2, the protest petiion filed in this case should not be treated to be a complaint petition and in support of this contention she has also placed reliance on the case of Rameshwar Prasad (supra) which has been referred to in paragraph no. 7 of this judgments. Her contention is that in the said case the protest petition has not been treated to be a complaint petition and therefore in the present case also it should not be so treated. I, however, do not find any force in this contention for the reasons noted below. 16. As will appear from paragraph no. (1) of this reported case there the protest petition was a petition in which the only prayer made was that the Magistrate shoula direct the statements of some of the prosecution witnesses to be recorded under section 164 of the Code. In view of this solitary prayer it was held that this protest petition does not come in the definition of a complaint petition within the meaning of section 4(h)(old) [Sec. 2(d) (New)] of the Code. In the present case it is not so, as has been noticed in paragraph no. 8 of this judgment.
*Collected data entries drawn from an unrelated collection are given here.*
Simulation summary

* Hf₃Rh₂IrGa₃ (P6̄2m, No. 189): r²SCAN volume 16.6 Å3/atom
* La₂PdZn₅ (Cmcm, No. 63): r²SCAN volume 20.4 Å3/atom
* Ca₆Co(CN₂)₂N₃ (P2₁2₁2, No. 18): r²SCAN volume 14.7 Å3/atom
* Ti₃Al (Pm3̄n, No. 223): r²SCAN volume 16.8 Å3/atom; vs experiment: Ti3Al (P63/mmc): volume = 16.72 Å³/atom (300 K, diffraction)
* BaMgAgAs₂ (I4̄m2, No. 119): r²SCAN volume 24.5 Å3/atom
* Cu₂IBr₄ (P1, No. 1): r2SCAN+rVV10 volume 28.9 Å3/atom
* ordered Mg₀.₈Zn₀.₂Pt₃ (P4/mmm, No. 123): r²SCAN volume 15.1 Å3/atom
* TiIrAl₃ (Pm3̄m, No. 221): r²SCAN volume 15.4 Å3/atom
* Na₂B₂Se₇ (C2/c, No. 15): r²SCAN volume 24.0 Å3/atom; vs experiment: volume = 23.54 Å³/atom (diffraction)
* LiCd₃ (P6₃/mmc, No. 194): r²SCAN volume 19.6 Å3/atom
* Ca₂Pt₆AlB (R3̄m, No. 166): r²SCAN volume 17.6 Å3/atom
* PuMg2H7 (P41212): r²SCAN volume 8.8 Å3/atom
Compound, Symmetry, Case, Functional, Remark, Theoretical band gap [eV]
AlAg, "Pm, no. 6", -, N12, -, 0.00
ordered Zn0.25Hg0.75Te, "Amm2, no. 38", -, HSE, -, 0.38
SrH4O2Cl2, "C2/m, no. 12", -, HSE, doubtful: it relaxed to a cell whose proportions differ from the given one's by over 8%, 6.80
PtTi2, "C2/m, no. 12", -, r²SCAN+SOC, -, 0.00
SrLiNaSiO4, "I-4, no. 82", "(001) biaxial strain, ε = -1%", vdW-DF2, -, 4.44
ZnNiLa2, "Amm2, no. 38", under an applied pressure of 3 GPa, HSE, -, 0.00
YTlSSe, P-6m2, -2.4% uniaxial strain along [0001], HSE, -, 1.77
SnB2O3Br2, "P31m, no. 157", -, LDA, -, 0.31
Ni2Te, "Cmcm, no. 63", "(010) biaxial strain, ε = +1.5%", HSE, -, 0.00
ZrTiMo2N2, Pm, -, r²SCAN-L, -, 0.00
BiSbSTe2, "Cm, no. 8", uniaxial strain ε = -2% along [010], HSE06+D3(BJ), -, 0.86
AuRb2Br, "R3m, no. 160", lattice fixed to that of Rb2AuI, HSE, -, 3.09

Computed values

bilayer of GaSe-type Ga2SSe (Se-Ga-Ga-S from the bottom) on H-MoTe2 in AbA AccA stacking, bottom-up stacking notation, uppercase anions, strained into a commensurate 1×1 cell by r2SCAN+rVV10 (remark: not checked against measurements) -> energy relative to AbA BaaB stacking 71.56 meV per unit cell, vertical distance between the nearest atomic planes of adjacent layers 4.071 Å, electrostatic potential difference (vacuum above minus vacuum below) -201.5 mV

{"compound": "ScGaGeSiO7", "space_group": "P1", "system": "-3% biaxial strain in the (001) plane, other dimensions held", "method": "r2SCAN+D3(BJ)-ATM", "mean electron effective mass [m_e]": 0.52}
{"compound": "LiZnPO4", "space_group": "I-4", "system": "-2% uniaxial strain along [001]", "method": "PET-OMat-S (machine-learned potential)", "energy relative to the unstrained cell [meV/atom]": 0.626, "uniaxial stress, positive in tension [GPa]": -0.783}
{"compound": "InGaP2", "space_group": "P3m1, #156", "method": "LDA", "theoretical band gap [eV]": 0.63, "lab value": "InGaP2 (phase not stated): band gap = 1.83 eV (p-type layer in tandem cell)"}
{"compound": "BiSbSe3", "system": "sheet", "method": "HSEsol", "remark": "doubtful", "ionization energy [eV]": 6.24}
{"compound": "WMoO6", "space_group": "P2_1, #4", "method": "PBE0@PBE", "theoretical smallest direct gap [eV]": 3.550}
{"compound": "SiZr3O8", "space_group": "Pmmm, #47", "method": "vdW-DF-cx", "theoretical smallest direct gap [eV]": 1.353}
{"compound": "rhombohedral KNbO3", "space_group": "R3m, #160", "method": "PBE", "formation energy [eV/atom]": -2.69, "lab value": "KNbO3 (orthorhombic perovskite, Amm2): formation enthalpy = -1336 kJ/mol (powder, 298 K, oxide melt solution calorimetry with thermochemical cycle)"}
{"compound": "alpha-MoGe2", "system": "uniaxial ε_[100] = +3.6%, ε_⊥ = 0", "method": "PBEsol", "mean distance to the nearest neighbour [Å]": 2.607, "shortest distance from Mo to its first shell of neighbours [Å]": 2.575, "longest distance from Mo to its first shell of neighbours [Å]": 2.874}
{"compound": "Zr2S3Se", "space_group": "P3m1, #156", "method": "optB88-vdW", "hole mass (harmonic mean over directions) [m_e]": 0.308}
{"compound": "WMoTe4", "system": "two-dimensional structure", "method": "HSE06@PBE", "electron affinity [eV]": 3.21}
{"compound": "Ga4TeSe2S", "space_group": "P3m1, #156", "method": "LDA", "formation energy [eV/atom]": -0.50}
{"compound": "HfGeSi2O8", "space_group": "Pmmm, #47", "method": "HSE06@PBE", "theoretical smallest direct gap [eV]": 3.657}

First-principles data

rhombohedral ordered Cd0.2Hg0.4Zn0.4Te (R3m) was studied in hybrid DFT (HSE06), where its computed smallest direct gap equals 0.870 eV. monoclinic HgNO2 (P21/c) (at 1.5 GPa) was studied in PET-MAD-S 1.6+D3(BJ) (machine-learned potential), where its volume equals 15.7 Å³/atom. Within r2SCAN+D3(BJ), trigonal Pt3Se4Te2 (P3m1) (-0.8% uniaxial strain along [11-20]) is found to have a lattice constant a of 3.849 Å, a lattice constant c of 15.44 Å, a density of 9.743 g/cm³, a mean distance to the nearest neighbour of 2.569 Å, a shortest distance from Se to its first shell of neighbours of 2.536 Å and a longest distance from Se to its first shell of neighbours of 2.569 Å. CrCu4In (F-43m) was studied in DFT (r2SCAN), where its lowest optical phonon at the zone centre (negative if imaginary) equals 91.43 cm⁻¹. tetragonal cesium lithium osmium oxide CsLiOsO4 (I-4) was studied in DFT (PBEsol), where its formation energy equals -1.40 eV/atom. Within hybrid DFT (HSE06), triclinic AgCuZnSiTe2Se2 (P1) is found to have a density of 5.484 g/cm³, a mean distance to the nearest neighbour of 2.450 Å, a lattice constant a of 5.916 Å, a lattice constant b of 5.931 Å, a lattice constant c of 7.121 Å and a mean distance from Se to its 4 nearest neighbours of 2.484 Å. Within PET-MAD-S 1.6 (machine-learned potential), trigonal RaPbSeO6 (P312) (remark: without LO-TO splitting) is found to have a highest zone-center phonon frequency of 639 cm-1. Within AM05, YZr3 (P4/mmm) is found to have a formation energy of 0.09 eV/atom. InGa2AlP4 (P-42m) (on the lattice of InGa2AlAs4) was studied in DD-RSH-CAM, where its computed band gap equals 1.65 eV. Within DFT-LDA, tetragonal Tl2HSI (P4mm) is found to have a formation energy of -0.47 eV/atom. triclinic titanium gold chloride TiAuCl6 (P-1) (on the lattice of ZrAuCl6) was studied in rVV10, where its lowest optical phonon at the zone centre (negative if imaginary) equals 54.77 cm⁻¹. ZrRuGa (P-62m) was studied in r2SCAN+SOC, where its formation energy equals -0.72 eV/atom.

Hence this contention of the learned counsel is rejected. 17. In the result this revision petition is allowed and the impugned order dismissing the complaint petition under section 203 of the Code is quashed. The learned Magistrate is directed to hold further enquiry into the matter under section 398 of the Code and to proceed in accordance with law on the basis of the complaint petition, statement of the complainant on solemn affirmation and the evidence of the witnesses recorded by him.